BASHARAT: I’d move to Palestine, if it were real 16Jan14 January 16, 2014

by Oudeh Basharat
Haaretz
14 January 2014

3023295901The creature known as the Arab citizen was the product of a traumatic rape. Yet even he has the right to think about his future.

There are those who see Foreign Minister Avigdor Lieberman’s comments about transferring the Triangle region and all its Arab residents to the Palestinian Authority as a devastating blow to Israel’s Arab citizens who, when push comes to shove, would prefer to live in Israel, despite their sloganeering.

But I’m prepared to move, provided that Palestine will be a real country in every way and not just a punching bag. Provided that this longed-for state will have defensible borders, and not porous ones that wink at the neighborhood bully. That there will a Palestinian Defense Force that will defend the state from the sickly hunger of one of its neighbors and that its air force will be able to scare off all attackers. That defensible territorial waters will be assured, with Palestinian missile boats on the lookout; moreover, those Palestinian territorial waters must be under full Palestinian sovereignty, so that there will be no need to worry about the neighbor’s missile boats. That all activities by the “hilltop youth” be stopped, or that they will be punished by Palestinian legal authorities. That the neighbor’s military will not conduct night raids with undercover forces.

Just to be sure, I would also ask that my neighbor, given its history of conquests, be stripped of its offensive weapons. And I’d want the freedom to act against those strongholds of aggression which dispatch the forces who carry out acts of death and destruction against my people. I would also want my future country, whose treasures and waters have been plundered, to receive adequate compensation that will help close decades-long gaps. If there’s any point in going further, I will do so during proper negotiations.

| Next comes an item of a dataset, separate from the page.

formula	space group	system	theory	result
(001)-oriented trirutile magnesium tantalate surface	-	from the bulk band edges	ML-HSE06	ionisation energy 6.85 eV
(311)-oriented Y₃Pt₅Au₂ surface	P4/mbm	-	an ML model of the study of adsorption in HSE06 (starting from r2SCAN's structures)	HSE06 adsorption energy of CO -1.65 eV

Now that Israel has destroyed, and continues to destroy, the lands of the intended state, Lieberman’s aim is to transfer Arabs from Israel to the Palestinian punching bag, so that they, too, can be subject to the harassment that is the lot of the veteran Palestinian population. In workers’ union parlance this is known as a worsening of conditions; courts punish business owners who worsen the conditions of their employees. The court, in our case, would be the International Criminal Court at The Hague, because to transfer a mass of innocent civilians to a country-sized prison camp is a type of crime against humanity.

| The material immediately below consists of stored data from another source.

{"formula": "La3Sc4AgIr12C3", "sg": "I4/mmm", "case": "(1 1 0) face", "xc": "ML-DFT-r2SCAN", "surface formation energy [J/m²]": 1.77}
{"formula": "Gd3Li2Zn4", "sg": "C2/m", "xc": "ML-DFT-r2SCAN", "Drude plasma energy ħΩ_p [eV]": 3.22}
{"formula": "ZnSi3ON4", "sg": "Cc", "xc": "ML-DFT-r2SCAN", "CBM effective mass [mₑ]": 0.45}
{"formula": "Mg7BaPt2O12", "sg": "R32", "xc": "ML-DFT-r2SCAN", "remark": "without LO-TO splitting", "ω_max(Γ) [1/cm]": 673}
{"formula": "amorphous Zr0.51Al0.33Hf0.16O1.83", "xc": "ML-r²SCAN+rVV10", "remark": "a learned potential made the glass", "formation energy E_f [eV atom⁻¹]": -3.55}
{"formula": "InS", "sg": "Pnnm", "case": "(010) surface, from the bulk band edges", "xc": "ML-DFT-r2SCAN", "ionization potential [eV]": 6.63}
{"formula": "Ba8Se", "sg": "P-62m", "xc": "ML-DFT-r2SCAN", "intrinsic resistivity at 300 K [μΩ·cm]": 109}
{"formula": "LaRh2Sb2", "sg": "P4/nmm", "case": "single Sb ↔ Rh site swap, charge: 0", "xc": "ML-DFT-r2SCAN", "energy cost of swapping two nearby atoms [eV]": 2.25}
{"formula": "Rb3Mn2Br2Cl5", "sg": "I4/mmm", "xc": "ML-r²SCAN+U+rVV10", "CBM effective mass [mₑ]": 1.15}
{"formula": "amorphous Al57Ni40N3 oxide", "xc": "ML-r²SCAN+rVV10", "remark": "a learned potential made the glass", "dens. [g/cc]": 3.94}
{"formula": "Sn(100) on Y2SiO5(−111) (X2 oxyorthosilicate structure)", "xc": "ML-r²SCAN+rVV10 with HSE06 band edges", "n-type Schottky barrier [eV]": 2.92}
{"formula": "AgZnPO4", "sg": "P2_1/c", "case": "bromine atom occupying an oxygen lattice site, at the chemical potential limit most favorable to the defect", "xc": "ML-r²SCAN with HSE06 band edges", "remark": "further charges may be stable", "formation energy for E_F in the middle of the band gap [eV]": 2.50}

If Lieberman were not around, the Palestinian propaganda machine would have to invent him. After all, his desire to remove citizens from the state of the Jews because of their origins also serves as an amazing argument against recognizing Israel as the Jewish state. A state in which non-Jews are considered property, to be moved from place to place as needed. And if its public face, its foreign minister, exudes racism – well, the nature of that country is clear.

But leaving Lieberman’s provocative discourse aside, the Arab public has to start speaking out clearly about what it wants. If Arabs do not want to be part of the Palestinian state, and justifiably so, and they do not want to live in a political and geographically autonomous area, and justifiably so – then they must declare out loud that the best thing for us is to remain Israeli citizens.

It’s about time that we fight in order not to be aliens in this country. To demand that its character be democratic and accepting of everyone, that its symbols represent everyone, and that everyone share in its resources. Because despite everything, there are some impressive islands of Jewish-Arab cooperation here and furthermore, despite everything, Israeli Arabs enjoy significant rights that we must fight to broaden.

It’s true that this creature known as the Arab citizen was not the product of a torrid night of love, but rather the product of a traumatic rape. Yet even this reject who everyone has disowned has the right to think about his future, without giving up his identity or affiliation with the Palestinian people, and to take part in the struggle for his rights. After 65 years, it’s time to move from being victims to being partners. It’s time to “switch discs” regarding our neighbors, the Jewish citizens, the overwhelming majority of whom were born after that traumatic night, and seek dialogue and cooperation. It’s much more promising than aversion and alienation.